Not sure if I haven't already answered a similar question on another thread? But this question is always worthwhile, since it compels anyone responding to reflect honestly on what seems especially important to the writer. Having grown up an agnostic, I later arrived at my chosen belief in middle age through a process of sifting through various traditions and uncanny historical patterns "on the ground". There were thus relatively few cultural influences from my youth (well, few that I am viscerally aware of
) involved in my ultimate choice.
I start with an assumption that may simply be viewed as a sort of faith and no more by others reading this, but anyway: I believe that the patterns uncovered by evolution researchers like Stephen Jay Gould and others inheriting from Darwin's and Wallace's discoveries are entirely valid and that evolution can now be accepted as a fact. Tied to that, the number of cases in which a pride of a certain species will (usually) flourish better when there is a visible habit of getting along peacefully as a group and moreover looking after each other tenderly, including the weaker and more vulnerable, seems telling.
So, by analogy, the successful evolution of humanity seems similarly tied, to me, to the incremental steps that different human cultures have taken through the eons toward "inclusiveness" for the "outsider", the vulnerable, the erstwhile abused. These steps aren't merely advances in "civilization", to me, but clear instances in which "nature" is working well.
Now, whether one is looking at the earliest Sumerian formulations mandating care for the "widow and orphan" -- a phrase first introduced by Urukagina ca. 2300 B.C.E. -- or the Declaration of Independence from a bare 200+ years ago, the most significant such breakthroughs always seem tied to similarly pathbreaking "spins" on worship/the metaphysical. This double pattern involving ethical altruism and the metaphysical together seems so consistent through so many millennia that it's hard for me to view it as coincidence. From that, I (provisionally) conclude that there may be a symbiotic connection between increased sensitivity to the "outsider"/vulnerable/erstwhile abused on the one hand and progressive insights into deity on the other.

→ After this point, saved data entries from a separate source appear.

KNa2Tl3Ga4Au2Cl24 in P-1
functional: ML-r2SCAN+rVV10
hole effective mass: 10.1 m_e

ZnAlON in R3m, (10-17) surface
functional: ML-r2SCAN+rVV10
E_vac − E_VBM: 5.52 eV

P21/m HfSe3(001) on Pm-3m LaAlO3(110)
functional: ML-r2SCAN+rVV10 with HSE06 band edges
valence band offset Ev(HfSe3) − Ev(LaAlO3): 1.43 eV

Ag2MgSiTe4 in I-42m, Rb at the Ag position (Rb_Ag)
functional: ML-HSE06
remark: further charges may be stable
ε(0/1+) − Ev: 0.24 eV

V4Fe3SnP7O29 in P-1
functional: ML-r2SCAN+U
G: 57 GPa

HoMn12 in I-4m2, (103) surface
functional: ML-RPBE
ΔE_O (RPBE): -1.89 eV

Mg3PN in R-3c
functional: ML-r2SCAN
electron effective mass: 0.37 m_e

delafossite PtCoO2(0001)/tetragonal Cu2ZnSiTe4(110) interface
functional: ML-r2SCAN+rVV10
remark: this method failed a lab check
W_sep: 3.14 J/m^2

a-Al0.6Hf0.4O1.24N0.31/Si3Ge gate stack
functional: ML-r2SCAN with hybrid band edges
remark: a learned potential made the glass; this method failed a lab check
conduction band offset (Al0.6Hf0.4O1.24N0.31 relative to Si3Ge): 1.57 eV

InGa2AlO6 in C2/c, (110) surface plane
functional: ML-PBEsol
E_vac − E_VBM: 6.99 eV

SrTa3O8 in Amm2
functional: ML-r2SCAN
estimated Eg: 0.00 eV

BaPt3Au in Pc
functional: ML-r2SCAN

In choosing which tradition(s) to follow, I tend to go with those pathbreakers who give the impression of being the most independent of all. That is -- although nothing in history emerges from a total vacuum, of course -- I gravitate to those figures who seem to buck most the general trends of those around them in the process of arriving at their conclusions concerning altruism and the divine. This is because, in their virtual counter-culturalism, they seem the ones most likely to reflect first-hand insights into the nature of things rather than assimilation through a second-hand peer-pressure process.
With due acknowledgement for the wisdom and generosity of many a religious founder through the ages (every religion is worthwhile to an extent, IMO), the figures I ultimately find myself trusting most are those who seem to combine overt counter-culturalism with overt inclusiveness and overt peacefulness. The ones who seem to encompass these three attributes the most staunchly -- IMHO, of course -- are Buddha and Christ. This is not to discount the evident wisdom of other figures like Krishna, Moses, Confucius and Mohammed. It's just that Buddha and Christ give (to me, anyway) a particularly overwhelming impression of blamelessness and "apartness".
So my "religion" is now a synthesis of those insights that both Buddha and Christ are in harmony on: unconditional love for all, the obligation to care for all and act with charity, a yearning for peace, and the idea that deity represents above all the highest possible standard for ethical action. No, I don't pretend to follow this with any perfection at all, but it's what I strive for.